The problem: Using the blog post on encoding C# strings, explain in one to three sentences why a function that sends or receives information has to work with byte arrays.

Selected passage START

November 25th, 2008
Encoding C# strings as Byte[] (Byte Arrays) and back again - 3
If you're new here, you may want to subscribe to my RSS feed. Thanks for visiting!
![Encoding and Converting C# strings into Byte[] byte arrays](http://www.dijksterhuis.org/wp-content/uploads/2008/11/byte.jpg)
When working with io streams (such when sending and receiving information from a NetworkStream) you often have to convert C# strings into Byte[] (byte arrays) and back again. At this point it is important to consider how you would like to encode your string. This post shows how you can pass a string to a method that only accepts byte arrays — and how you can turn byte arrays back into strings again.
One major difference between C and C# is the fact that all strings are stored as Unicode.
In the old days when computers were still newish ASCII devised a standard for the first 128 characters, so a byte (which can hold up to 256 characters) was sufficient for communication. As time went by, and computers had to speak more languages the second half (128-255) was mapped to various languages. Many different encoding schemes (also called code pages) were designed, including ones that could hold Japanese & Chinese (some 6000+ characters) while still fitting this information into just 256 available bytes.
It was however still impossible to write a single e-mail that contained Ancient Greek, Chinese and modern Russian. So work was started on the Unicode project. For Unicode it was decided that a 2 byte combination (65,536 values) was sufficient to hold all the worlds languages.
The basic unit of a memory cell, or a communication stream is still the byte. A function which sends or receives information thus has to work with Byte[] (byte arrays).
Solution #1 – Convert Unicode to ASCII / String to an ASCII Byte[]
If you intend to send only the most basic of messages which can be satisfied with just A-Z, a-z & 0-9 and a few other characters you can convert the C# string using the ASCII encoder. You will however lose any characters that are not defined by ASCII. So while this is a good idea if your application is only used in North America, the rest of the world will probably not thank you for this design decision.

Selected passage END
Material supplied START

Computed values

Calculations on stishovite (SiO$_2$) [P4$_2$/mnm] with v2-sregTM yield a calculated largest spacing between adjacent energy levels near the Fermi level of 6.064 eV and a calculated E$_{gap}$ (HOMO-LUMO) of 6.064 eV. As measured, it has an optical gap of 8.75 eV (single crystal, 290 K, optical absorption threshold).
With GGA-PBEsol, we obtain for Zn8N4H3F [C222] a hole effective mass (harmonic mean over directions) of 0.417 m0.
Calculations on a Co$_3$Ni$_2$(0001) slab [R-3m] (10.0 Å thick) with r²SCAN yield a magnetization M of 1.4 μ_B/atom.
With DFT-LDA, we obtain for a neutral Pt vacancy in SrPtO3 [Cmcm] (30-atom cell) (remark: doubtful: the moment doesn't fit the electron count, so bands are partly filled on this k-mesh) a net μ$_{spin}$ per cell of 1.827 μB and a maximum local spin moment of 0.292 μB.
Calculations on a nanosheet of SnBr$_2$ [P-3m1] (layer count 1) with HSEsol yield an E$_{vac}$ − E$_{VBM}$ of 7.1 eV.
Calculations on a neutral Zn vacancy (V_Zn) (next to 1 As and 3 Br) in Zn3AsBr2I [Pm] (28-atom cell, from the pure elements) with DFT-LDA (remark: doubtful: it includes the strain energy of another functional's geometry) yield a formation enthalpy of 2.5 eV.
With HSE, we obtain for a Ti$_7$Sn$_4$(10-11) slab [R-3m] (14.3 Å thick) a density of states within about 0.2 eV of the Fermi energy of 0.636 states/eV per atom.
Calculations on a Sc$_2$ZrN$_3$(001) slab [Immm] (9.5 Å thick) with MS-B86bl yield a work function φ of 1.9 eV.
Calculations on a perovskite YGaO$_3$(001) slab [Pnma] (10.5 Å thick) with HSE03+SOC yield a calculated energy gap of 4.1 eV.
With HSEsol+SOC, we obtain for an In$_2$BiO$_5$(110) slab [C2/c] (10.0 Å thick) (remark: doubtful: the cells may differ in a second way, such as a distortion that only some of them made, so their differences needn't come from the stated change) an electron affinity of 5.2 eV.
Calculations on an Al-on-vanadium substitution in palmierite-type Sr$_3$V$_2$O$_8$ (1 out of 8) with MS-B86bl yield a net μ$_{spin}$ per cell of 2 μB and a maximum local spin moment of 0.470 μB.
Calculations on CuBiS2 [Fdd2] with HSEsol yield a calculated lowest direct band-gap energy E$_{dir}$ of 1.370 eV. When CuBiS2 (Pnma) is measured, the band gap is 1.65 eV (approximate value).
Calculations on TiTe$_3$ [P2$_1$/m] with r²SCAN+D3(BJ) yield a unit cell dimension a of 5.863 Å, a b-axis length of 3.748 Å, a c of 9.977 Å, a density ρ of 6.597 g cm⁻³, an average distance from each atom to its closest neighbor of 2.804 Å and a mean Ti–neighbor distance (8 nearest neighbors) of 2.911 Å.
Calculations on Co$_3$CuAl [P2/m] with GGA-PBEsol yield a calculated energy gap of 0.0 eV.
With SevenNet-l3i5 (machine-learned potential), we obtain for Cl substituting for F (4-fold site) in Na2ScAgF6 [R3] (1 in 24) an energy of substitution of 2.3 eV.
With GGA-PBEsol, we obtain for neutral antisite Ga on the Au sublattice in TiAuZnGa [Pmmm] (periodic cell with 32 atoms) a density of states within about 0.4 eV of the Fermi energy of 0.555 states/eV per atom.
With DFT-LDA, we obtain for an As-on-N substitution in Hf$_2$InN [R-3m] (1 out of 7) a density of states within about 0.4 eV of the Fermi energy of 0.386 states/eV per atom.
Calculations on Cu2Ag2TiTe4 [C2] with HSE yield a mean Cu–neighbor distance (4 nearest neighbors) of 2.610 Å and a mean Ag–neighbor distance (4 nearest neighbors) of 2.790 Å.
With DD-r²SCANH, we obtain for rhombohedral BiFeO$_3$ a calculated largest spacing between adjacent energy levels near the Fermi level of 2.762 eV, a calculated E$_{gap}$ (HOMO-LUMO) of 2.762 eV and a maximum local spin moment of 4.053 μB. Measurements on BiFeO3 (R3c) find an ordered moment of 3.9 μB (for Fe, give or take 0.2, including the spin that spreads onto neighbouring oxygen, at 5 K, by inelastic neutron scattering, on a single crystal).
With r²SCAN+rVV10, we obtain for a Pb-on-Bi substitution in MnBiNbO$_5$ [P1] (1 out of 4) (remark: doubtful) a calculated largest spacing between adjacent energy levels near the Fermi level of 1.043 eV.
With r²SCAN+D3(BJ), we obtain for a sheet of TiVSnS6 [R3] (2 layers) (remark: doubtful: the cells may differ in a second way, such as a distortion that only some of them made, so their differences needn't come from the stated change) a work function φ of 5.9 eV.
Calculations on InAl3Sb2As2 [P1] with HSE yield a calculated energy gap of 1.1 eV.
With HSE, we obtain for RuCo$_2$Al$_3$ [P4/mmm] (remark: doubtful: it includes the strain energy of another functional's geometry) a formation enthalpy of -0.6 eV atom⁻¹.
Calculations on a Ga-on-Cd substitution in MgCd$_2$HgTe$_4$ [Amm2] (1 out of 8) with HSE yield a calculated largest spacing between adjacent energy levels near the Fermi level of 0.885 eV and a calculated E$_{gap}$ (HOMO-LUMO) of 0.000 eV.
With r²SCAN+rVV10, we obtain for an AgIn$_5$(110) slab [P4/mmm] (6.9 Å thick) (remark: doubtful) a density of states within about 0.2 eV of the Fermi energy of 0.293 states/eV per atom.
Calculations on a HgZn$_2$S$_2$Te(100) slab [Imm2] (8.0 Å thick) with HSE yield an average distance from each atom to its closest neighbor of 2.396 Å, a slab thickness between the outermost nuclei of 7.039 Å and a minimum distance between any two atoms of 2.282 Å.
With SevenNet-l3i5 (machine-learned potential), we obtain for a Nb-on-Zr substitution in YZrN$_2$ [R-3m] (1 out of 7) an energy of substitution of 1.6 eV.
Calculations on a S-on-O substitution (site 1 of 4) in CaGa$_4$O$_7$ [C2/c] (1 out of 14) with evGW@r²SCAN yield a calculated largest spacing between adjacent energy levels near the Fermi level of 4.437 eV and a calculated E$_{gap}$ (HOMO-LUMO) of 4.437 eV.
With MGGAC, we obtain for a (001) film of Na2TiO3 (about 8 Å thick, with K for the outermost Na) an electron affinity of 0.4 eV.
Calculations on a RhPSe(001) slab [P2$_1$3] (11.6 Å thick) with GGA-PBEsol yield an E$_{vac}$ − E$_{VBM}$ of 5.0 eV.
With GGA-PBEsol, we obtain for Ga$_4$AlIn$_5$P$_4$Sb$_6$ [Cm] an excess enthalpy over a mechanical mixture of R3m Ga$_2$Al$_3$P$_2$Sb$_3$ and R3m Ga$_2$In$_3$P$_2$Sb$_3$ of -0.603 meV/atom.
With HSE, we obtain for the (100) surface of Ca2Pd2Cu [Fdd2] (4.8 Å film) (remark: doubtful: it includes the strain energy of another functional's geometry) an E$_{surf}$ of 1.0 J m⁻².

Material supplied END

Solution below: The basic unit of a memory cell, or of a communication stream, is still the byte. A function that sends or receives information therefore has to work with Byte[] (byte arrays).